Use the page on work in physics to answer these short questions.
(a) When is work done, according to its opening sentence?
(b) What must be done with the area under the force-displacement curve to obtain the work done by the force?
(c) In Question 1, what are the constant force and the displacement of the object?

BEGIN Text shown

Work Energy & Power

Work is done when a force moves its point of application along the direction of its line of action.

Consider case (a) in which a man pushing a block along the surface to move the block by distance s, whereas in another case (b) the person pushing the same block along the surface but against the wall and there is no displacement of the block.

In which case the work done is more?

In case (a) the work done is more because in physics a moving body is said to have more energy than an identical body at rest.

Work done cam be calculated by following three ways.

Work done by area under force displacement curve
Work done by a constant force
Work done by a variable force

Work done by area under force displacement curve

Mathematically work done is,

$$ W = \int\limits_{{x_1}}^{{x_2}} {\overrightarrow F (x).d\overrightarrow x } $$

The above equation calculates the area under force – displacement curve.

Note: Area under force-displacement curve must be added with proper sign to obtain work done by the force.

Question 1. Find the work done by a constant force $ F $ in displacing an object by $ 3m $ as shown in the figure.

Solution: From the figure, constant force $F=3N$

Displacement $x$ of the object $=3m$

Work done is the area under the curve,

$$W=3\times3$$ $$W=9J$$

Question 2. A force $F$ acting on a particle varies with displacement $s$ as shown in the figure. Find the work done by the force in displacing body from $-2m$ to $2m$.

Solution: Work done by the force is equal to the area under the curve.

$$Area = \frac{1}{2} \times ( - 2) \times ( - 2) + \frac{1}{2} \times 2 \times 2$$

Total area under the curve from position $-2m$ to $2m=4$ sq units.

$Work done=4J$

Work done by a constant force

Let us consider a man pulling a block of mass $m$ with a constant force $F$. Due to this force the body undergoes a displacement along the horizontal direction as shown in the figure.

As only the horizontal component (i.e. $F = \cos \theta $) of the force is responsible for displacement along horizontal direction.

Work done,$$W = (F\cos \theta ) \times s$$ or $$W = Fs\cos \theta $$ $$W = \overrightarrow F .\overrightarrow s $$

Therefore, work done is defined as the dot product of force and the displacement in the block due the action of that force.

END Text shown
BEGIN Exercise data

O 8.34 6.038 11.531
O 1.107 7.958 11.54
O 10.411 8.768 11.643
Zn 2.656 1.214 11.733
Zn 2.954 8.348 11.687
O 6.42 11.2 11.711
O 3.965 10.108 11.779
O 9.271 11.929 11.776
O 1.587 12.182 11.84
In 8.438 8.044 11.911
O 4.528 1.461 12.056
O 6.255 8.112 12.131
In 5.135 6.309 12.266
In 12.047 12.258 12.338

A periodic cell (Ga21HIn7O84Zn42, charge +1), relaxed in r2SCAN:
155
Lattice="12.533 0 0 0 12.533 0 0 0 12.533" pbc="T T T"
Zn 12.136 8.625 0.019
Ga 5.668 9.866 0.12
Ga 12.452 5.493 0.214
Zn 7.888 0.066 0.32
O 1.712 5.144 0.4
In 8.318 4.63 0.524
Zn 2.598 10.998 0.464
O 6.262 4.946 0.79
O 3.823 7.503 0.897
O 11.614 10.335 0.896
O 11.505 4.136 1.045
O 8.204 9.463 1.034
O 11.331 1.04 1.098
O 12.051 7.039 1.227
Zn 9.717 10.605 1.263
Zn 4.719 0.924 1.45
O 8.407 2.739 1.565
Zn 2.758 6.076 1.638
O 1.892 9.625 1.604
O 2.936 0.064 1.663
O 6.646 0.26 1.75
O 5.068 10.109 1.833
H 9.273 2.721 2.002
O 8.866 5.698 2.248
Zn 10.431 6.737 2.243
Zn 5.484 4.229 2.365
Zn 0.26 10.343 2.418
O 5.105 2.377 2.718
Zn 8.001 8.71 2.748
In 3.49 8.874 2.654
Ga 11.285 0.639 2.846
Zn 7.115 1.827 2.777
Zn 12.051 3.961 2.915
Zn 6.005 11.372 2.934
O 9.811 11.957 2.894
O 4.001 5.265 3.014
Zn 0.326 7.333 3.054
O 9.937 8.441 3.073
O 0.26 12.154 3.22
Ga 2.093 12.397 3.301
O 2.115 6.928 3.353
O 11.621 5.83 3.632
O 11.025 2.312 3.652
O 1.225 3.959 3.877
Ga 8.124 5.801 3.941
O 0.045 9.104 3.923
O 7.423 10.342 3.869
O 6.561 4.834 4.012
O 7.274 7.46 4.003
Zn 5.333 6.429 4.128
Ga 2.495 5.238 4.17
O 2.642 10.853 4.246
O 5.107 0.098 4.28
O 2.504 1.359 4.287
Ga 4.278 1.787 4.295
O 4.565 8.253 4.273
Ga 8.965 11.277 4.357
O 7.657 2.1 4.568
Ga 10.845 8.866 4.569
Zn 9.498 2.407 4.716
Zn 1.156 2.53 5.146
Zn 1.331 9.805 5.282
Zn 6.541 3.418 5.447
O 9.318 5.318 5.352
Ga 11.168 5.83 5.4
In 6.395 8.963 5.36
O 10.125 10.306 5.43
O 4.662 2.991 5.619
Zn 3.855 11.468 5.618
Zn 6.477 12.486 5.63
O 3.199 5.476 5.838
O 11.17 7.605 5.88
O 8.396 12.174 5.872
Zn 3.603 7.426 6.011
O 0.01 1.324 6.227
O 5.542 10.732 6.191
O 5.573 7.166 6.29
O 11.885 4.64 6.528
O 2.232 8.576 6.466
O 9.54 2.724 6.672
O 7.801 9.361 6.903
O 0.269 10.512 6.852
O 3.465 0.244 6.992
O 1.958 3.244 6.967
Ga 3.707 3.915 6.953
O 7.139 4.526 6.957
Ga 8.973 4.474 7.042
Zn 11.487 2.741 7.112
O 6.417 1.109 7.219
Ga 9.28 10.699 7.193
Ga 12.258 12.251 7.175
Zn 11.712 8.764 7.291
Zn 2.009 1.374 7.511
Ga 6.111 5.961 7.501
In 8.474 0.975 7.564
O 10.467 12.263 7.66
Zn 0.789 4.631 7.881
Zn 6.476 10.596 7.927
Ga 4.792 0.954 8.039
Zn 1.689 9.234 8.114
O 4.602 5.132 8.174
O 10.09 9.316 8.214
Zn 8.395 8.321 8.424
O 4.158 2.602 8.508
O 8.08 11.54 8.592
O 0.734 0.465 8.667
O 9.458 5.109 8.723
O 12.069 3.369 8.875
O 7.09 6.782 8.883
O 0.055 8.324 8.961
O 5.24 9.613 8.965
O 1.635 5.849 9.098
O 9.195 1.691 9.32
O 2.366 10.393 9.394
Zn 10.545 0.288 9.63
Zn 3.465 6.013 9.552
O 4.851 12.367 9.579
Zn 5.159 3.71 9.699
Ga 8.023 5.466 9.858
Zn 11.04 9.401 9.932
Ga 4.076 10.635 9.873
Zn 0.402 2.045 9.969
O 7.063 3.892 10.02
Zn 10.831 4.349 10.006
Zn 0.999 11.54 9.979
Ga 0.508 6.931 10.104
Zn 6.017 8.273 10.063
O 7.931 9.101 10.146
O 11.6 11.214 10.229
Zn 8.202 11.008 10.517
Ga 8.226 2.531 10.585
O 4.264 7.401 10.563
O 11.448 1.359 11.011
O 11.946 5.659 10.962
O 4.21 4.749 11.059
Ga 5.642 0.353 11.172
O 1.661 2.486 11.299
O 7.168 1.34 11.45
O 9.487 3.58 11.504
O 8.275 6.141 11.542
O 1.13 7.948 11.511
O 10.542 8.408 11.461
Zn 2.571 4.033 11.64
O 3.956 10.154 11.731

END Exercise data
BEGIN Exercise data

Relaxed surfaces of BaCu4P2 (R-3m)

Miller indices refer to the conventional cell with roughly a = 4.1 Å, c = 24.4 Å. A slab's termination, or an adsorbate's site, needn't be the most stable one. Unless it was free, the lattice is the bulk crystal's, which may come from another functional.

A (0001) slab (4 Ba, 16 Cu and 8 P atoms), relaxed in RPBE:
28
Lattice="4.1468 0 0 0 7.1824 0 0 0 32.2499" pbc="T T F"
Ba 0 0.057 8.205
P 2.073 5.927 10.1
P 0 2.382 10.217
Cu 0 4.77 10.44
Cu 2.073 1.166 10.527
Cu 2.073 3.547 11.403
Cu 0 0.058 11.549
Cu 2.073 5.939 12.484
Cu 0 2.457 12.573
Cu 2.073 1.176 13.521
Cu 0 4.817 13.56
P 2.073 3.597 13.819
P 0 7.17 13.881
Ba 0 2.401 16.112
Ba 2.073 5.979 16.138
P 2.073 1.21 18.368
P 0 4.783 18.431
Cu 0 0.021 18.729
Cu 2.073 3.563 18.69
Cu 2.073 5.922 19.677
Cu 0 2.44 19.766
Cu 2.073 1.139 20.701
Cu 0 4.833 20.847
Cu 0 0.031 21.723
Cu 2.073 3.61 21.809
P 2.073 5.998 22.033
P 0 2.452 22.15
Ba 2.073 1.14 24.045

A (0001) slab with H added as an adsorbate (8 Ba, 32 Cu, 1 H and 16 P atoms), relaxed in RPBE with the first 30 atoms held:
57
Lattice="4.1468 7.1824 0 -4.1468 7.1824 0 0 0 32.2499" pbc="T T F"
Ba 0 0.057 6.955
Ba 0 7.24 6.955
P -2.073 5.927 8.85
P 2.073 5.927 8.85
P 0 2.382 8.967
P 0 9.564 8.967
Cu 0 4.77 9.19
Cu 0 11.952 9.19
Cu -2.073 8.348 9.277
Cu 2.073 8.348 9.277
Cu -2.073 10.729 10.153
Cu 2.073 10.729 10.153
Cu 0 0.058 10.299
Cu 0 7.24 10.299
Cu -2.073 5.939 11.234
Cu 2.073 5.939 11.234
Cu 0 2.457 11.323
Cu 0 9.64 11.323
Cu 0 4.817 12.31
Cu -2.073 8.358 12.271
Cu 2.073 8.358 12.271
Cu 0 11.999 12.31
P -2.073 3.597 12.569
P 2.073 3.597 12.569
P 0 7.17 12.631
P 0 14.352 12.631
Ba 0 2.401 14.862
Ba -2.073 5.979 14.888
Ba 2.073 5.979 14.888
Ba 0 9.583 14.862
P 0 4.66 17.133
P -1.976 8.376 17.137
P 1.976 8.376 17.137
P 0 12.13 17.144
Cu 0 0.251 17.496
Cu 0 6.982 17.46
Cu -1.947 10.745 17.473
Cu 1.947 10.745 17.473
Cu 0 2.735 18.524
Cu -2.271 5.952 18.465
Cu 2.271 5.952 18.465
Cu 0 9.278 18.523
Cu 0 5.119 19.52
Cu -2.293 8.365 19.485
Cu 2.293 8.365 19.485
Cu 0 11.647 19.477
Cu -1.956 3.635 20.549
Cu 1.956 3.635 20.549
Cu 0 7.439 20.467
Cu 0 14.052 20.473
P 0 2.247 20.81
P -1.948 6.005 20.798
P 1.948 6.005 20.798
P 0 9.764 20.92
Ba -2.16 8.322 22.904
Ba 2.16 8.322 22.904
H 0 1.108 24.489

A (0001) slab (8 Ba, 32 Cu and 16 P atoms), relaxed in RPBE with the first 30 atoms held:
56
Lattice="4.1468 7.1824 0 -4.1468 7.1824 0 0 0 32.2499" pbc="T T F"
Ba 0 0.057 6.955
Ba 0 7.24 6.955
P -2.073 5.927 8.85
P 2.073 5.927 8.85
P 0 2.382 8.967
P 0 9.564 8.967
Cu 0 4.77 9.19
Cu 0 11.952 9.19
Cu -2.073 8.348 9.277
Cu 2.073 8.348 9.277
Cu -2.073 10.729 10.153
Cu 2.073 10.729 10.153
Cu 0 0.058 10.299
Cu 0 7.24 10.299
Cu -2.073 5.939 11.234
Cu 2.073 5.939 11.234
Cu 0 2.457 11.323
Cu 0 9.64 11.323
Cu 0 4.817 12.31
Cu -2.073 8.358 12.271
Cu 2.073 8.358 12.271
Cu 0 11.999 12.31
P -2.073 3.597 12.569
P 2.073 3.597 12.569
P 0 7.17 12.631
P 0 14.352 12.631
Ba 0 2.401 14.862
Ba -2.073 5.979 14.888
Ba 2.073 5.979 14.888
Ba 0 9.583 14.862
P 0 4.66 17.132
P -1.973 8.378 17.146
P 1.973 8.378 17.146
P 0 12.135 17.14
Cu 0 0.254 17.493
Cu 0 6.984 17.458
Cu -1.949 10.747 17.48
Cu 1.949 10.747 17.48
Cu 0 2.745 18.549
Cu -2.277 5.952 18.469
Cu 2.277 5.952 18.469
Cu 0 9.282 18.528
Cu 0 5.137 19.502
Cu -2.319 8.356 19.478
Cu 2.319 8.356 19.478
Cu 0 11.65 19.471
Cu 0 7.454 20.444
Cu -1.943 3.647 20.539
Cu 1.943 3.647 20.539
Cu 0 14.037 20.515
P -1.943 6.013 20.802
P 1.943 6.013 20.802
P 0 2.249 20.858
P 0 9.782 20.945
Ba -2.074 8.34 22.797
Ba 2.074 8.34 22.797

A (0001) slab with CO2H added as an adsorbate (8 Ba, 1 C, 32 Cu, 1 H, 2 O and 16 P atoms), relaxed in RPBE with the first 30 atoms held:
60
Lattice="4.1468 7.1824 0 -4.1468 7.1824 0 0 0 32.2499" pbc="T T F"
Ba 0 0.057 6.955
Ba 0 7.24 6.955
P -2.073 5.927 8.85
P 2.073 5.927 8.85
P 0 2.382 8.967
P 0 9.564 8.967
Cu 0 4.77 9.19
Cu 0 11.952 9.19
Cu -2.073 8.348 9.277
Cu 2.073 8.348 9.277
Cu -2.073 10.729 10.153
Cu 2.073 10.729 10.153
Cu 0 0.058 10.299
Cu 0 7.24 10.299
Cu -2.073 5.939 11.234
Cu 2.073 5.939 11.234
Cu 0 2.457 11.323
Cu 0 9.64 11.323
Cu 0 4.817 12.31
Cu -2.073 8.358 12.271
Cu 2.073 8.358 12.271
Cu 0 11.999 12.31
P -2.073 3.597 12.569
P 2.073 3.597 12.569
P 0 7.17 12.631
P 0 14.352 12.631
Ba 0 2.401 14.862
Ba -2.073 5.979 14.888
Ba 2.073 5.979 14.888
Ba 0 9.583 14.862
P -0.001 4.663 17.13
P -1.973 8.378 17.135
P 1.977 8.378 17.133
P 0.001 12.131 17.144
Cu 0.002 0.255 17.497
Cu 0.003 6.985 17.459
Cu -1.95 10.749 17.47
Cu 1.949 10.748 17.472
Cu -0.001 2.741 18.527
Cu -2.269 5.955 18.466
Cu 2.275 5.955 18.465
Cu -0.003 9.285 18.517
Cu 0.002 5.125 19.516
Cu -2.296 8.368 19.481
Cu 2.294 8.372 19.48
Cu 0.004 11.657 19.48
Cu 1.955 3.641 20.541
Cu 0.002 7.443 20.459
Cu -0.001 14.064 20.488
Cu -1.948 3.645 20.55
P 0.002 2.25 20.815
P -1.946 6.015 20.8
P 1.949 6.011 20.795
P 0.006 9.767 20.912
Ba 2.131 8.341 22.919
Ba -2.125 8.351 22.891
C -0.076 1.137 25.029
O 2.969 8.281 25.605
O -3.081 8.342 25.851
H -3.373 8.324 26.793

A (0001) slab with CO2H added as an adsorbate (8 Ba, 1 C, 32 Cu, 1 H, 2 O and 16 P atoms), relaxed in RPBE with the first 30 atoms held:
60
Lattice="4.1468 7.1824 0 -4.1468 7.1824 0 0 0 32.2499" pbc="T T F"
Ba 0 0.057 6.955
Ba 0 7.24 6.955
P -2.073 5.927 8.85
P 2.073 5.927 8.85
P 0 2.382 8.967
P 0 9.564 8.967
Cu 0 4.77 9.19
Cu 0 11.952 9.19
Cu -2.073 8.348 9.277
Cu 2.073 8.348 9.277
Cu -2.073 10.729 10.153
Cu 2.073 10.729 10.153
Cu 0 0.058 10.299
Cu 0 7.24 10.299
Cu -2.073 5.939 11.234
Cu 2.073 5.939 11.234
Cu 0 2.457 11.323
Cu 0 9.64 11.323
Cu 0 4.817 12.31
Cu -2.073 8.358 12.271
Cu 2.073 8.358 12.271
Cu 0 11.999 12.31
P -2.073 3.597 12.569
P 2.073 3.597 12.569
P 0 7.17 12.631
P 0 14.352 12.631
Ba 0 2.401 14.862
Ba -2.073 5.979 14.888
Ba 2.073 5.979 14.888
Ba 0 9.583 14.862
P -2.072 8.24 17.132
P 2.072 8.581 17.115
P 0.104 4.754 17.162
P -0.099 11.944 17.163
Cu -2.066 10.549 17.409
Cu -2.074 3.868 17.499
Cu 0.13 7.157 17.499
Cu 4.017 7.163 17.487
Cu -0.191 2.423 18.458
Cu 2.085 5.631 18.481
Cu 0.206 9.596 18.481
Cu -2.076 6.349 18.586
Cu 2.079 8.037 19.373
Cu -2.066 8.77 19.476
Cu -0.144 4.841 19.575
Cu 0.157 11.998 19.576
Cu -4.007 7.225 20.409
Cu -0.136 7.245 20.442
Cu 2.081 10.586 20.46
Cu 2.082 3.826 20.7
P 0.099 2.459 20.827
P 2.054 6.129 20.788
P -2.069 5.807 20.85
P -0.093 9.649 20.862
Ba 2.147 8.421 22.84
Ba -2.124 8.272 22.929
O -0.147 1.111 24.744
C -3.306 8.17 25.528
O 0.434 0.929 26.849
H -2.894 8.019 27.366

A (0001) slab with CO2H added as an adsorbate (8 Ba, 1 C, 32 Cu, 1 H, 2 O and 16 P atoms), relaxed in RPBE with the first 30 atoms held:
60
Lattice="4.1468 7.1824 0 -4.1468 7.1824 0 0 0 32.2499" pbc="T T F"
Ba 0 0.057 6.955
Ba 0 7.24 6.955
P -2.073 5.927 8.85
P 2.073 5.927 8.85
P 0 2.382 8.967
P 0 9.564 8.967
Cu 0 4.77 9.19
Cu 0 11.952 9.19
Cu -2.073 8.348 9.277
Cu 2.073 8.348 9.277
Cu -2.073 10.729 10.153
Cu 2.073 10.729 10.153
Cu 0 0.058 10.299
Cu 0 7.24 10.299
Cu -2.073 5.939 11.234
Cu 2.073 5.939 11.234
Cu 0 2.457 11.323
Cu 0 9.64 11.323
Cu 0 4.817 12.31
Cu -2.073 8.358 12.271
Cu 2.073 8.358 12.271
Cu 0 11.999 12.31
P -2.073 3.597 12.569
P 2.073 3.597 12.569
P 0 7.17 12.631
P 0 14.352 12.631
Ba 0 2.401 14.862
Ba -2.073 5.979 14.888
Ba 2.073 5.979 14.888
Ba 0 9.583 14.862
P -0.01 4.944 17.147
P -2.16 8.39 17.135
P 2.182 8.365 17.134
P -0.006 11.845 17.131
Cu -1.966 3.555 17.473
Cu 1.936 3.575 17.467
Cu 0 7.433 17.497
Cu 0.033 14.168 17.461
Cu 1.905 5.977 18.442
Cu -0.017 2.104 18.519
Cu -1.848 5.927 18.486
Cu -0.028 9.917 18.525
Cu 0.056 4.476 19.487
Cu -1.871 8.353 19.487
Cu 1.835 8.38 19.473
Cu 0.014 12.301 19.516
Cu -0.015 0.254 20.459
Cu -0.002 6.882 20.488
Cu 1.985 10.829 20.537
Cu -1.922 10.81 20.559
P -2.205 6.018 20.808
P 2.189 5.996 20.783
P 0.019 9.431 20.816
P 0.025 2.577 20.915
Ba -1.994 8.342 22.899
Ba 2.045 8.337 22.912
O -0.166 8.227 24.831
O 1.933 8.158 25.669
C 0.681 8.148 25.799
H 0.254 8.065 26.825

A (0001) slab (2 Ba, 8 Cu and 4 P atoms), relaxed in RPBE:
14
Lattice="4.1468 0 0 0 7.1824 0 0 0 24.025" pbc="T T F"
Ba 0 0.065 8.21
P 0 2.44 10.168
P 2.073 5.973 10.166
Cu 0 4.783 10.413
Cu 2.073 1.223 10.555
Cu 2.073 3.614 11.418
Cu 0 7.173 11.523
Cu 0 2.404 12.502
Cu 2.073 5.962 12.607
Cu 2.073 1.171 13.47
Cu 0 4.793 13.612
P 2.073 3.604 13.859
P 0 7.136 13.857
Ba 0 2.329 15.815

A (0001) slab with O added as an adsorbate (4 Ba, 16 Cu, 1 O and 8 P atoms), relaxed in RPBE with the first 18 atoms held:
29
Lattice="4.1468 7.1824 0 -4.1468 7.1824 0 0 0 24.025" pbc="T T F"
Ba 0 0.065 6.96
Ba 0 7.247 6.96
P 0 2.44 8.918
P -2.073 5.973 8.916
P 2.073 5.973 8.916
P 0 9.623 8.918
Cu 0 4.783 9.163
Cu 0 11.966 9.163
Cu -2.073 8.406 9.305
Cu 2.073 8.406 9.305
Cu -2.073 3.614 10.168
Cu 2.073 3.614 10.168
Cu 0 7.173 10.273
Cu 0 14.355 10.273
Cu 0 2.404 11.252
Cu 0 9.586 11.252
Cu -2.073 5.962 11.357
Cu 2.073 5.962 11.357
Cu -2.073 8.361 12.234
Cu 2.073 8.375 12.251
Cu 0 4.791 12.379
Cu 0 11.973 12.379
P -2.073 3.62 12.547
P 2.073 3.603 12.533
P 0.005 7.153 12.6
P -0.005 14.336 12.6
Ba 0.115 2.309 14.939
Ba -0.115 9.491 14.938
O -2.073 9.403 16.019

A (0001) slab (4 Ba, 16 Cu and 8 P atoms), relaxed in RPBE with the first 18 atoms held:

END Exercise data

◆ Exercise result ◆
(a) Work is done when a force moves its point of application along the direction of its line of action.
(b) The area must be added with proper sign.
(c) The constant force is 3N and the displacement is 3m.